- [EXERCISE REQUIREMENTS]:
1) Does the email exchange about mind and brain agree with each of these statements? Answer yes or no for each, and quote the words that decide it.
(a) The person replying claims that a better explanation of mind is available.
(b) Functionalism allows for functional states to be physically implemented in more than one way.
(c) Identity theory is currently more in fashion among monists than functionalism.
2) According to the email exchange about mind and brain, what function does the pain system in the brain have?
3) In the email exchange about mind and brain, why does calling a toothache the same as nervous system activity fail to satisfy the person replying in the way that equating water with H2O does? Explain in one to three sentences.

- [PROVIDED PASSAGE]:
:::
> From: "Roberts, Craig" <CRAIG92@psy.soton.ac.uk>
> Date: Fri, 24 Feb 1995 12:37:27 GMT
> After reading your reply, we remain a little confused over the issue
> You say that you are a monist and yet in your final paragraph you
> seem to suggest that there is more to the mind than just matter and
> energy. Have we misinterpreted your reply?
I happen to be an epiphenomenalist, for what it's worth, which is
monistic about what there is (there's only matter and energy) but
exacting about what counts as an explanation -- and the matter/energy
explanation of mind just is not sufficient in the way the matter/energy
explanation of matter/energy is.
I'm not saying there's another, better explanation to be had (and
certainly not one that goes BEYOND matter/energy), giving mind any
causal power independent of matter/energy. I'm just saying that
matter/energy explanations don't succeed in the way they do in other
> If the mind is a function of the brain as a mind-brain identity
> theorist would maintain, does the mind-body problem remain???
The identity theorist can SAY it, but what can it MEAN to say mind and
brain are the same? That a toothache is the same as the activity in
certain parts of my nervous system? I'll take your word for it, but that
sure doesn't do the trick for me in the way telling me that heat is the
same as average molecular energy, or water is the same as H2O does.
Why not? The main reason is the Turing Test: The pain system in the
brain has a function: It signals injury and triggers behaviours that
protect against injury (I simplify, but the same would would be true
if I told a fuller story of nociception, adaptation and learning). Those
behaviours can be described and understood functionally, as can the pain
mechanisms that generate them. But once you want to say: "And that's it;
that's all there is to it; feeling pain is simply identical with the
activity of the system I've just described," there always remains that
niggling question: "But why can't you have all those FUNCTIONS [injury
avoidance, etc.], so admirably generated by this system, WITHOUT FEELING
ANYTHING AT ALL, indeed, without anyone being at home in the there?"
What would be DIFFERENT about a Turing-Indistinguishable system that was
just a Zombie?
Nothing in explanations of this sort will answer such questions, and
this is bad news for facile "identity" theory, which then reduces to a
mysterious article of faith, whereas the mystery was what the brain
story was meant to dispel!
By the way, more in fashion among monists these days than identity
theory is "functionalism," which does not say, like the identity
theorist, that mental states are identical with physical states, but
rather that mental states are functional states (which could be
physically implemented in many different ways, as long as the
functional properties were preserved).
> One last point pertains to your example of the Lottery message
> elating the depressive. Are you sure that material well being has
> such a strong bearing on happiness?
:::
- [DATA TO EXAMINE]:
Compound	Space group	Functional	Result	expt.
Al2 Pd5 Sc1	I4/mmm, tetragonal	DFT (r2SCAN)	crystallographic density D<sub>x</sub> 8.77 g/cm^3; E<sub>hull</sub> (compound itself excluded from the hull) -47 meV/atom; cohesive energy (E<sub>coh</sub>) 4.91 eV per atom; electronic DOS g(E<sub>F</sub>) 0.23 per eV per atom	-
neodymium oxide	P-3m1, trigonal	DFT (r2SCAN)	crystallographic density D<sub>x</sub> 7.21 g/cm^3; E<sub>hull</sub> (compound itself excluded from the hull) 6 meV/atom	density 7.24 g/cm³ (hexagonal, 298 K)
sulvanite-type copper vanadium selenide	-	DFT (r2SCAN)	crystallographic density D<sub>x</sub> 5.32 g/cm^3; E<sub>hull</sub> (compound itself excluded from the hull) -126 meV/atom; cohesive energy (E<sub>coh</sub>) 3.89 eV per atom	-
Be2 Dy1 Pd3	P6/mmm, hexagonal	DFT (r2SCAN)	crystallographic density D<sub>x</sub> 9.36 g/cm^3; E<sub>hull</sub> (compound itself excluded from the hull) 21 meV/atom; electronic DOS g(E<sub>F</sub>) 0.32 per eV per atom	-
α-cuprous aluminum tetrachloride	-	r²SCAN+rVV10	crystallographic density D<sub>x</sub> 2.75 g/cm^3; cohesive energy (E<sub>coh</sub>) 3.63 eV per atom	-
N3 Nb1 O1 Sr3	R3m, rhombohedral	r²SCAN+rVV10	crystallographic density D<sub>x</sub> 5.04 g/cm^3; E<sub>hull</sub> (compound itself excluded from the hull) 148 meV/atom; cohesive energy (E<sub>coh</sub>) 5.35 eV per atom	-
β-selenium dioxide	-	r²SCAN+rVV10	crystallographic density D<sub>x</sub> 4.41 g/cm^3; E<sub>hull</sub> (compound itself excluded from the hull) -194 meV/atom; cohesive energy (E<sub>coh</sub>) 3.55 eV per atom	SeO2 (selenolite, tetragonal, P42/mbc): density 4.161 g/cm³ (299 K, X-ray diffraction)
Al3 B8 Tc1	Fmmm, orthorhombic	DFT (r2SCAN)	crystallographic density D<sub>x</sub> 4.37 g/cm^3; E<sub>hull</sub> (compound itself excluded from the hull) 77 meV/atom; electronic DOS g(E<sub>F</sub>) 0.06 per eV per atom	-
B3 magnesium selenide	-	DFT (r2SCAN)	crystallographic density D<sub>x</sub> 3.26 g/cm^3; E<sub>hull</sub> (compound itself excluded from the hull) 5 meV/atom; cohesive energy (E<sub>coh</sub>) 3.59 eV per atom	MgSe (phase not stated): cohesive energy 662 kJ/mol, or 3.43 eV per atom (heats of formation); MgSe (rock salt, Fm-3m): density 4.21 g/cm³
Ca1 N4 Ti3	C2/m, monoclinic	DFT (r2SCAN)	crystallographic density D<sub>x</sub> 4.76 g/cm^3; cohesive energy (E<sub>coh</sub>) 6.14 eV per atom; electronic DOS g(E<sub>F</sub>) 0.321 per eV per atom	-
Na2BaUOS4	P4/mmm	DFT (r2SCAN)	crystallographic density D<sub>x</sub> 4.42 g/cm^3; E<sub>hull</sub> (compound itself excluded from the hull) 157 meV/atom; cohesive energy (E<sub>coh</sub>) 4.55 eV per atom	-
Br4 Cl1 K1	Cmcm, orthorhombic	r²SCAN+rVV10	crystallographic density D<sub>x</sub> 3.00 g/cm^3; cohesive energy (E<sub>coh</sub>) 2.04 eV per atom	-
Ta6 Ti1 W1	Pm-3, cubic	r²SCAN+rVV10	crystallographic density D<sub>x</sub> 15.41 g/cm^3; E<sub>hull</sub> (compound itself excluded from the hull) 53 meV/atom; cohesive energy (E<sub>coh</sub>) 7.90 eV per atom; electronic DOS g(E<sub>F</sub>) 0.56 per eV per atom	-
MgPdSb	P63mc	DFT (r2SCAN)	crystallographic density D<sub>x</sub> 6.75 g/cm^3; E<sub>hull</sub> (compound itself excluded from the hull) 61 meV/atom; cohesive energy (E<sub>coh</sub>) 3.39 eV per atom; electronic DOS g(E<sub>F</sub>) 0.41 per eV per atom	-
F5 Hg3 Rh1 Se2	C2/m, monoclinic	r²SCAN+D4	crystallographic density D<sub>x</sub> 7.82 g/cm^3; E<sub>hull</sub> (compound itself excluded from the hull) 39 meV/atom	-
β-arsenic telluride	R-3m, rhombohedral	vdW-DF3-opt2	crystallographic density D<sub>x</sub> 6.31 g/cm^3; E<sub>hull</sub> (compound itself excluded from the hull) -6 meV/atom	As2Te3 (monoclinic, C2/m): density 6 g/cm³ (single crystal, 293 K)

First-principles data

| Formula | Symmetry | System | Method | Result | lab value |
|---|---|---|---|---|---|
| PtCuSn2 | - | (10-10)-oriented slab, about 11 Å thick, with silicon in place of the outermost tin | LDA | work function 4.97 eV | - |
| Hf3Ti3N4O6 | Amm2, No. 38 | Cl dopant on an O site (next to 4 Ti), 16.7% Cl doping | LDA | net spin moment of the cell 1 μB; largest spin moment on one atom 0.455 μB | - |
| SnO2 | P42/nmc | - | r²SCAN | calculated smallest direct gap 1.402 eV | SnO2 (rutile, P42/mnm): band gap = 3.7 eV |
| Al8Sb3As3Bi2 | Fmm2, No. 42 | - | PET-OMAD-S (machine-learned potential) | transverse speed of sound in a polycrystal 2.450 km/s; elastic Debye temperature 270.0 K | - |
| Pb4GeSeTe4 | R3m | - | PET-OMat-S (machine-learned potential) | formation energy -0.35 eV/atom | - |
| Na3Cl2Br | P-6m2, No. 187 | - | GGA-PBE | volume 24.7 Å³/atom | - |
| BiSbSeTe2 | P2/m, No. 10 | - | PET-OMat-S+D3(BJ) (machine-learned potential) | formation energy -0.25 eV/atom | - |
| NiTi2(111) surface | Fm-3m, No. 225 | 6.7-Å-thick slab | PET-OMat-S (machine-learned potential) | surface energy 1.26 J/m2 | - |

Simulation summary

SnCa₄As (P4/mmm, #123) / BEEF-vdW / cell volume per atom: 32.8 Å^3/atom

Computed values

According to DD-PBE0 on r2SCAN+rVV10 geometries, anatase-type TiO2 containing 1 interstitial H and 1 Ti-site Al for every 8 formula units (lowest arrangement found, stress-free, space group P1) (remark: not checked against measurements) has a computed band-gap energy of 3.60 eV.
Hg4CdSe2Te3 (#44), ε_biax = +1% in the (010) plane, all other strains zero by hybrid DFT (HSE06) → strain-induced change in total energy 1.995 meV per atom, average in-plane stress (tensile positive) 0.931 GPa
:::
- [SOLUTIONS TO THE EXERCISE]:
1)
(a) No: "I'm not saying there's another, better explanation to be had"
(b) Yes: "could be physically implemented in many different ways"
(c) No: "more in fashion among monists these days than identity theory is "functionalism,""

2) It signals injury and triggers behaviours that protect against injury.

3) The main reason given is the Turing Test. Pain behaviours and the mechanisms that generate them can be described and understood functionally, but the question always remains why the system could not have all those functions without feeling anything at all.